• _Task directions_:
Please list all the numbered questions that open the court decision on freezer noise below.

• _Extract to read_:
====================
1.       Is there a serious question to be tried?

2.       Will the Applicants suffer irreparable harm if an injunction is not granted?

 


3.       Does the balance of convenience weigh in favour of granting the injunction?

[16]         1.  Serious Question: I have no difficulty in concluding that the Applicants have proven that there is a serious question to be tried.  The Applicants intend to bring an action in nuisance against the Respondents.  Whether there is an actionable nuisance will depend in each case upon whether the interference would be substantial, not just with reference to the plaintiffs, but with reference to any reasonable person occupying the Plaintiffs’ premises. (Fleming, The Law of Torts, Applicants’ brief p. 6) In this case, there is a strong argument that the freezer noise is substantial when weighed by any reasonable person.  The Respondents argue that this is the type of noise which one might expect when deciding to live in the vicinity of a busy wharf.  Maybe and maybe not.  That will be an issue at trial.  On the other hand, the Applicants can point to the fact that another company’s freezer is relatively silent.


[17]         While engineer MacNeil correctly points out that other noises in the area are louder, one has to keep in mind that such noises are relatively brief.  Undoubtedly, there is considerable noise in the early mornings when fishermen start their engines before heading out for a days fishing.  I suspect that such noise is much less an hour in duration.  So too, there would be noise in the afternoons when the boats return and unload their catches.  Again, such noise would be of short duration.  It could not fairly be compared to the noise of a machine that runs 24 hours a day, seven days a week for more than three consecutive months.

[18]         Witnesses for the Respondent attempted to portray the Applicant LeBlanc as a chronic complainer.  That is an easy accusation to make when one does not have to live beside the subject freezer.  In future, Respondents would be well advised to refrain from such personal aspersions.  The Respondents also referred to the noise made by a large fish plant which used to operate in the area.  The plant in question has been closed for over 15 years.  It is irrelevant to this proceeding.  In the end, a trial will have to determine whether the freezer makes a noise which is beyond what the Applicants can be reasonably expected to bear.


[19]         2.  Irreparable Harm: The freezer is now turned off for the season.  It will not start up again until the last week of April 2004.  The Applicants brought this application on June 11, 2003, but have as yet not started an action.  Had they done so, it is possible that the trial would have been held prior to or shortly after the freezer again began operation.  In any event, the action would be three months closer to trial than is now the case.

[20]         I acknowledge that there may be valid reasons why Counsel proceeded as he did and I make no criticism of him.  But whether there was a prospect of settlement or some other reasonable concern, the Applicants took a risk by not commencing the action forthwith.  They must now shoulder the burden caused by that delay.  On the other hand, it is conceivable that the matter can still be brought to trial at an early date.  Surely the Respondents would want to know where they stand prior to the commencement of another season rather than (possibly) in the middle of it.

[21]         But no matter what he duration of time prior to trial, I do not accept that the Applicants will suffer irreparable harm if I do not issue an injunction.  It is true that they cannot retrieve the summer days spent with their windows closed.  But they can be monetarily compensated for such inconvenience.  Examples of irreparable harm include cases where a party will be put out of business or suffer severe damage to its reputation unless an injunction is granted.  There is no evidence here that the alleged nuisance poses a threat to the physical or mental health of the Applicants.  The Applicants have therefore failed to satisfy me that they will suffer irreparable harm because of the freezer noise.
====================
• _Dataset excerpt_:
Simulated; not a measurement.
{"fragment": "WBr3", "formula": "WBr3", "face": "tetragonal WSi₂(112)", "about": "Part of a network of reactions for the thermal atomic layer deposition of WSi2 on itself. The slab was cut from the crystal at rev-vdW-DF2's lattice (a = 3.226, c = 7.858 Å), and is 8.4 Å thick, with its lowest 57% of atoms held and Si outermost. In rev-vdW-DF2 it had the lowest surface energy of 19 endings of 9 low-index faces that aren't polar, each in its smallest cell, at chemical potentials midway between those of the film's equilibria with its two neighbouring solids. In rev-vdW-DF2's tests of this slab with Cl, CO and an adatom, a finer k-mesh than the energies' moved an energy of adsorption by up to 0.005 eV (0.3%), a wider cell (where the site was the same) by 0.04 eV (2.4%), and more held layers by 0.09 eV (5.5%), where the percentages are of those energies' mean size. Its outer atoms shift off their symmetric places, in patterns that lie within 0.02 eV a cell of one another. The film is taken to be this form of the crystal, though it may grow in another, or be amorphous.", "method": "Plane-wave PAW DFT. rev-vdW-DF2 made the structures and vibrations, from starts that learned potentials proposed, and r²SCAN+rVV10, optB88-vdW and RPBE are single points on those structures. optB88-vdW is close kin to rev-vdW-DF2, so their agreement shows little, and RPBE has no dispersion, so it binds large fragments too weakly. A star marks what is adsorbed. Each fragment is alone in its cell on a clean face, where a film that grows is crowded and rough. Energies are electronic, with no zero-point energy unless they say so. The slab is W24Si60, with its lowest 48 atoms held, in a cell of 1.24 nm² by 25 Å, with a dipole correction. Its k-mesh is 2×2 shifted for structures and 3×3 for energies, which are extrapolated from a Gaussian smearing of 0.2 eV. Each energy had a search for lower electronic states. rev-vdW-DF2's also tested for a magnet, and the other methods have spin only where it found one. Free molecules and solids were relaxed in rev-vdW-DF2 too, in cells and meshes of their own, and each method has one cutoff for them and the slab. Atoms count as bonded within 1.22 times the sum of their covalent radii plus 0.1 Å, and hollows of different stacking aren't told apart.", "search": "The learned potential PET-MAD relaxed 112 starts, which were made by docking it at random sites. It then tried 64 changes to the lowest. Another learned potential relaxed 144 more starts. DFT relaxed 2 of the proposed structures.", "known_errors": ["Against 9 binding energies of H, O and small molecules on Ru, Rh and Ir, derived from measurements, the mean absolute error was 0.33 eV (29% of the mean size) in rev-vdW-DF2, 0.49 (43%) in r²SCAN+rVV10, 0.33 (29%) in optB88-vdW and 0.29 (25%) in RPBE. In rev-vdW-DF2, all of them were too strong. RPBE's error is mostly that of NH₃ and two alkanes, which it binds too weakly or not at all. In rev-vdW-DF2, 7 differences between them of over 0.2 eV (0.61 on average) were 25% off, and 100% had the right sign. So rev-vdW-DF2 missed our pass mark (0.2 eV and 25%, with differences under 50% off and 85% right in sign). Trends between faces are barely tested. No measured case had a halogen, a precursor or a large ligand, or was on Mo or a compound.", "In all 26 whole reactions that were checked against tabulated enthalpies (of metal halides, carbonyls and RuO₄), all four methods put the way from the gaseous precursor to the film too far uphill, by a mean 1.6 to 1.9 eV a molecule (47% to 57% of the mean size). Their spread doesn't show this error, and how it's shared among the steps is unknown.", "A random 75 early fragments were searched again, about three times as hard and from another seed. In rev-vdW-DF2 that found a state over 0.1 eV lower (3% of a mean formation energy) in 6 of them, by at most 0.8 eV. The larger ones among them had had about 50 to 65 starts on PET-MAD, where later ones have 112."], "first_starts_that_became_something_else_on_PET-MAD": {"WBr2* + Br*": 10}, "adsorption_energy_eV": {"reaction": "WBr3(g) → WBr3*", "unpaired_electrons_in_the_gas": 3, "rev-vdW-DF2": -5.65, "r²SCAN+rVV10": -5.68, "optB88-vdW": -5.46, "RPBE": -4.14, "range": "1.54 eV, 29% of their mean size (0.22 eV without RPBE)", "signs": "agree"}, "formation_energy_eV": {"reaction": "W(solid) + 3 HBr(g) → WBr3* + 1.5 H2(g)", "rev-vdW-DF2": -3.82, "r²SCAN+rVV10": -4.12, "optB88-vdW": -3.94, "RPBE": -2.81, "range": "1.31 eV, 36% of their mean size (0.30 eV without RPBE)", "signs": "agree"}, "desorption": {"about": "Whole, by detailed balance with an ideal gas, assuming that every collision sticks with no barrier, on 15 sites a nm². It may react sooner. The adsorbate's atoms vibrate harmonically on a rigid slab, with imaginary modes and those under 50 cm⁻¹ raised to that, which understates the entropy of what is loosely bound.", "°C": [200, 300, 400], "rev-vdW-DF2_zero_point_change_on_adsorbing_eV": 0.02, "free_energy_of_adsorption_at_10_Pa_eV": {"rev-vdW-DF2": [-4.18, -3.88, -3.59], "r²SCAN+rVV10": [-4.2, -3.91, -3.62], "optB88-vdW": [-3.98, -3.69, -3.4], "RPBE": [-2.66, -2.37, -2.08]}, "log10_rate_constant_per_s": {"rev-vdW-DF2": [-40.9, -30.6, -23.4], "r²SCAN+rVV10": [-41.2, -30.8, -23.6], "optB88-vdW": [-38.8, -28.9, -21.9], "RPBE": [-24.8, -17.3, -12.1], "range": [16.4, 13.5, 11.5], "range_without_RPBE": [2.4, 1.9, 1.7]}}, "in_rev-vdW-DF2": {"bonded": "W to 5 Si and 2 W; Br to 1 Si (×3)", "bonds_to_the_slab_Å": {"W1–Si(s)": [2.47, 2.51, 2.51, 2.52, 2.6], "W1–W(s)": [3.17, 3.19], "Br2–Si(s)": [2.37], "Br3–Si(s)": [2.83], "Br4–Si(s)": [2.37]}, "own_bonds_Å": {"W1–Br2": 2.83, "W1–Br3": 2.64, "W1–Br4": 2.82}, "bader_charge_e": -1.14, "bader_charges_e": {"W1": 0.44, "Br2": -0.54, "Br3": -0.5, "Br4": -0.54}, "work_function_eV": {"clean": 4.63, "with_it": 5.07}, "d_band_centre_of_the_bonded_atoms_when_clean_eV": -0.31, "largest_move_of_a_slab_atom_Å": 0.3, "wavenumbers_cm-1": "35 50 52 66 78 93 126 133 143 169 172 206", "poses_and_their_eV_above_it_on_the_structures_mesh": [["W to 5 Si and 2 W; Br to 1 Si (×3)", 0.0], ["W to 5 Si and 2 W; Br to 1 Si; Br to 1 Si and 1 W", 0.81]], "structure_Å": "W1 0.00 0.00 0.70; Br2 -2.15 0.63 2.43; Br3 1.41 1.43 2.41; Br4 0.64 -2.14 2.42; Si(s) -0.04 -0.02 -1.81; W(s) -0.82 2.43 -1.20; W(s) 2.42 -0.78 -1.20; Si(s) 1.55 1.57 -0.42; Si(s) -1.64 -1.64 -0.49; Si(s) -2.31 0.74 0.07; Si(s) 0.75 -2.32 0.06"}, "run_times": ["a search for a fragment's poses with the learned potential PET-MAD (88 atoms): 725 s on 16 vCPUs (Intel Xeon).", "relaxations with a learned potential, and not DFT (88 atoms): 16 s on one shared H100.", "rev-vdW-DF2 relaxation of a slab, 3 runs (84 to 88 atoms): 26 to 102 s each on 16 vCPUs (AMD EPYC).", "rev-vdW-DF2 single point on a slab, with a search for lower electronic states, 3 runs (84 to 88 atoms): 16 to 274 s each on 16 vCPUs (AMD EPYC).", "r²SCAN+rVV10 single point on a slab, with a search for lower electronic states, 2 runs (84 to 88 atoms): 82 to 135 s each on 16 vCPUs (AMD EPYC).", "optB88-vdW single point on a slab, with a search for lower electronic states, 2 runs (84 to 88 atoms): 29 to 34 s each on 16 vCPUs (AMD EPYC).", "RPBE single point on a slab, with a search for lower electronic states, 2 runs (84 to 88 atoms): 19 to 25 s each on 16 vCPUs (AMD EPYC).", "rev-vdW-DF2 force constants of an adsorbate by finite differences in the DFT code (88 atoms): 341 s on 16 vCPUs (AMD EPYC)."]}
====================
• _Response for this exercise_:
1. Is there a serious question to be tried?
2. Will the Applicants suffer irreparable harm if an injunction is not granted?
3. Does the balance of convenience weigh in favour of granting the injunction?